Huge offshore wind farms can protect vulnerable coastal cities against devastating cyclones like Katrina and Sandy by tempering winds and ocean surges before they reach land, a study says.
Had such installations existed at the time, Hurricane Katrina, which ravaged New Orleans in 2005, and Sandy, which smashed the coastlines of New York and New Jersey in 2012, would have been reduced to strong but not devastating winds, it said.
"The little turbines can fight back the beast," said Cristina Archer, an associate professor of Earth sciences at the University of Delaware.
The study, published in the journal Nature Climate Change, is the first to demonstrate that wind farms, deployed on a grand scale, can buffer violent hurricanes, the researchers said.

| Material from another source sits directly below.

Within PBEsol+D3, GaAl₃PSbAs₂ (space group Pm, #6) (remark: doubtful: it includes the strain energy of another functional's geometry) is found to have an excess enthalpy over a mechanical mixture of Pm GaAl₃PAs₃ and Pm GaAl₃PSb₃ of 21.16 meV atom⁻¹.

The team simulated the impact from farms of tens of thousands of turbines, placed kilometres offshore and along the coast of cyclone-vulnerable cities.
"We found that when wind turbines are present, they slow down the outer rotation winds of a hurricane," said Mark Jacobson, a professor of civil and environmental engineering at Stanford University in California.
"This feeds back to decrease wave height, which reduces movement of air toward the centre of the hurricane, increasing the central pressure - which in turn slows the winds of the entire hurricane and dissipates it faster."
In the case of Hurricane Katrina, sustained peak wind speed would have been reduced by as much as 44 metres a second (158km/h).
The storm blew maximum gusts, but not sustained peaks, of about 282km/h, according to the National Oceanographic and Atmospheric Administration (NOAA), a US government agency.
Katrina's storm surge - waves whipped up by the exceptional winds - would have abated by up to 79 per cent, said the study.
In the case of Sandy, the model projected a drop of up to 140km/h in sustained peak wind speed and a 34-per-cent decrease in storm surge.